Stefaan Decostere, author of the installation arena WARUM 2.0, explains his work.

WARUM 2.0 is an installation arena, an installation of installations, where nothing is limited to what is, but is constantly doubled into something else. It is a tragic space, in which no event can stand for real, in which nobody can merge with for longer than the time it takes to escape, in which words, sounds, things and images happen in a constant state of suspense.

The starting idea of WARUM 2.0 was ambitious from the start, as it wanted to create an environment in which viewers would spend more time and start thinking about technology and relate to the documentary images processed by it. The installation wanted to make possible personal experience with media, instead of just offer presentation, information and interpretation. Ultimately, it wanted to invite the visitors to experience and deal with the phenomenon of impact, and not just create it.

In this environment, technological per se, Paul Virilio was invited with some of his warnings against 'impact', against the makers of it, against their techniques of 'storytelling' and against the very renewed possibility of 'synchronizing affects' on a massive, if not global scale.
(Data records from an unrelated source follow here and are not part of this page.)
Q: What does PBE0-D3(BJ)//ωB97X-D3(BJ) give for gaseous OsBr (name: osmium monobromide) (remark: not checked against measurements; includes a large, rough spin-orbit shift)?
A: The vertical ionization energy is 8.32 eV, the AIE is 8.32 eV, the electron affinity at the fixed neutral geometry is 1.61 eV and the adiabatic electron affinity (AEA) is 1.80 eV.

Q: What does rev-vdW-DF2 give for free-standing 1T-HfSe2 monolayer with Mo at the Hf site?
A: The equilibrium charge state at midgap is -1 e.

Q: What does HSE give for the Ge_{Hf} defect in hafnon (HfSiO4) (charge -1, spin 1/2, about C2v symmetry, nucleus: O with 1 Si at 1.60 Å and 1 Hf at 2.01 Å, 2.64 Å from the atom with the most spin, mean of 2 alike) (remark: this charge is never the stable one)?
A: The isotropic hyperfine interaction with the oxygen-17 nucleus is -10.1 MHz, the b(¹⁷O) in A∥ = a + 2b is -4.21 MHz, the ¹⁷O nuclear quadrupole coupling e²Qq/h is -3.46 MHz, the electric field gradient asymmetry parameter is 0.02, the local spin population from Voronoi analysis is 0.029 electrons and the spin-up minus spin-down s occupation in the atom's PAW sphere is 0.001 electrons.

Task: estimate the ωB97M-V//ωB97X-D3(BJ) result for dissociative electron capture by gaseous HfF4(C2H4) to give HfF3(C2H4)⁻ and atomic fluorine (remark: not checked against measurements).
Answer: 0 K thermochemical threshold energy 4.22 eV

Q: What does r²SCAN give for C [Fd-3m] (under a constant hydrostatic pressure of 8 GPa, in tension along [100], other stresses relaxed, stress and strain counted from the hydrostatic state)?
A: The dilatation at 1% applied strain in tension is 0.8 %, the dilatation at 2.5% applied strain in tension is 2.0 %, the dilatation at 5% applied strain in tension is 4.1 %, the dilatation at 7.5% applied strain in tension is 6.4 %, the dilatation at 10% applied strain in tension is 8.6 % and the dilatation at 12.5% applied strain in tension is 11.1 %.

Q: What does r²SCAN give for the fcc Cu(111) / fcc Rh(111) junction (listed from the bottom up, coherent, strained by up to 3.1%, close-packed rows parallel) (remark: this method missed its lab check; an idealized interface; it has moments that may be an artifact)?
A: The Wad of the Cu/Rh interface with Cu below is 3.68 J/m^2.

Task: estimate the HSE result for O-deficient orthorhombic Pca2_1 HfO2 with uncompensated vacancies on 4.69% of the O sites (stress-free, Hf32O61 cell) (remark: not checked against measurements).
Answer: lattice constant a 5.243 Å, unit-cell parameter b 5.030 Å and cell length c 5.036 Å

Q: What does PBEsol on rescaled r2SCAN geometries (VASP) give for Ge substituting for As at the (110) antiphase boundary in GaAs [F-43m] (after sliding sideways from the ideal structure, charge -1, relative to its site in the bulk) (remark: not checked against measurements)?
A: The site energy ΔE with a coordination shell of 1 As and 3 Ga, 1.1 Å from the central plane of the planar defect is -0.308 eV and the E_seg (3.0 Å from the fault midplane, coordinated by 4 Ga) is 0.044 eV.

Task: estimate the transition-state theory on ωB97M-V//r2SCAN+rVV10 result for the reaction N-H* + Ta(NMe2)5 → N-Ta(NMe2)4* + HNMe2 (Ta(NMe2)5 = pentakis(dimethylamido)tantalum) on a-Si3N4 with 4.3 NH2/nm² and 4.3 NH/nm² (1.16 nm² cell, gas at 10 Pa) (remark: not checked against measurements; its edge-sharing tetrahedra may be unusually reactive; one patch of a glass that a learned potential made; the slab has a lower form).
Answer: 250 °C desorption rate constant of the gaseous product, as log10(k/s⁻¹) 12.7

Task: estimate the GGA-PBEsol result for GB diffusion of Fe in the Σ5 (210)[001] symmetric tilt GB of fcc Cu (remark: the same calculation in r2SCAN missed its lab check; may depend on the cell's width).
Answer: migration barrier of the Fe_Cu–V_Cu complex in the [001] direction 0.42 eV, migration barrier of the Fe_Cu–V_Cu complex in the [1-20] direction 0.43 eV and Fe interstitial(cy) migration barrier along [1-20] 1.00 eV

Task: estimate the r2SCAN+rVV10 result for a 3-layer stack of BN in Ab Bc Ca stacking (sites lettered from the bottom, anions in capitals).
Answer: unit-cell parameter frozen at the single-layer value 2.498 Å, electrostatic potential jump from the vacuum below to the vacuum above 237.7 mV and P_2D (out of plane, positive upward) 2.105 pC/m

Q: What does ωB97X-D3(BJ) give for the transition state of the gas-phase insertion Pt(MeCp)(CH3)3 + SiCl2 → Pt(SiCl2CH3)(MeCp)(CH3)2 (singlet path)?
A: The d(Pt–C) of the breaking bond is 2.80 Å, the Mayer bond order of the breaking Pt–C bond is 0.15, the length of the forming Pt–Si bond is 3.24 Å, the forming-bond Pt-Si Mayer BO is 0.16, the length of the forming Si–C bond is 1.92 Å and the forming-bond Si-C Mayer BO is 0.99.

Q: What does r2SCAN+rVV10 give for MoO2Cl2 adsorbed on a full inhibitor layer of acetic acid (bound by AcOH → C2H3O2* + ½ H2; 5.6 per nm²) on clean TiN(100) surface (1.78 nm² cell) (remark: the adsorbed precursor is ionized, so this holds only at about one per cell)?
A: The minimum O(molecule)–H(inhibitor) distance is 2.37 Å, the elevation of the precursor's Mo above the highest non-hydrogen atom of the undisturbed layer is 2.3 Å and the total Bader charge of the adsorbed molecule is -0.53 e.

Task: estimate the harmonic transition-state theory on RPBE//rev-vdW-DF2 result for the surface reaction MoNCl4(ads) + H(ads) → MoNCl3(ads) + HCl(ads) on Mo/N-terminated β-Mo2N(001) (remark: the saddle is only one stage's, and another may be higher; DFT didn't follow the whole path; the saddle is mainly another motion than the bond's breaking).
Answer: log10(kf/s⁻¹) at 200 °C, per site at unit coverages -18.8, log10(kf/s⁻¹) at 300 °C, per site at unit coverages -13.1, log10(kf/s⁻¹) at 400 °C, per site at unit coverages -9.2 and base-10 logarithm of the per-site reverse rate constant in s⁻¹ at 300 °C and unit coverages -5.6

Task: estimate the LAK on r2SCAN geometries result for an In atom (bonded to 5 O; 3.44 Å from the defect) at interstitial H (charge -1; as H on metal; nearest metals Zn at 1.6 Å, Ga at 1.8 Å, Ga at 2.7 Å, In at 3.1 Å and Ga at 3.3 Å) in amorphous InGaZnO4 (remark: such values missed their lab check, which had only other elements; a learned potential made the glass; usually not the lowest form at this charge).
Answer: C_Q(¹¹⁵In) 175 MHz

Q: What does r2SCAN with semicore states give for an O atom (bonded to 1 In and 3 Zn at 1.90 to 2.17 Å) in amorphous In-Zn oxide (In:Zn = 1:3) (defect-free, quenched sample 4) (remark: such values missed their lab check; a learned potential made the glass)?
A: The oxygen-17 quadrupolar coupling C_Q is -1.40 MHz.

So there it is, WARUM 2.0, a complex of projection screens installed on four centrifugal curves spreading out in a dark space of two hundred square meters around a suspended 360° panorama, all transparent. Many visitors walk through it. They take in viewing positions and try to relate to the projected images, discovering the many look-throughs and superpositions. The installation employs and displays the interface of an automatic scanning system that translates their movements into parameters, instantly changing the positions of the projected pictures. There is a dynamic sensor round sound system of shooting, bombing and crying. At one instance the voice of Paul Virilio can be heard; at another, the shrieks and shouts of battle of assaulting marines on some exercise mission in a real desert. Visitors handle the joystick of a networked surveillance camera and grab views and pictures of their friends, unaware or waving back and smiling in the camera lens attached high up to the ceiling. Three cutouts in a huge human Tetris wall sculpture invite visitors to take in and mimic positions of falling victims or shooting soldiers while activating sensors, interacting and playing with the footage of more training soldiers in combat. Other visitors teleport their hand live into a double of WARUM 2.0 on Second Life, while a robot hand steers an avatar around and about falling pictures of war victims, also on display in the physical arena. With laptops on a long access point to the Web, more visitors add the YouTube video of their own choice to the overall projection. From every side faces of war victims stare at the public. They were all personally shot by cameraman Daniel Demoustier at Darfur, Afghanistan, Lebanon, Kosovo and Haïti, again and again, during his missions for Doctors without Borders and ITN news.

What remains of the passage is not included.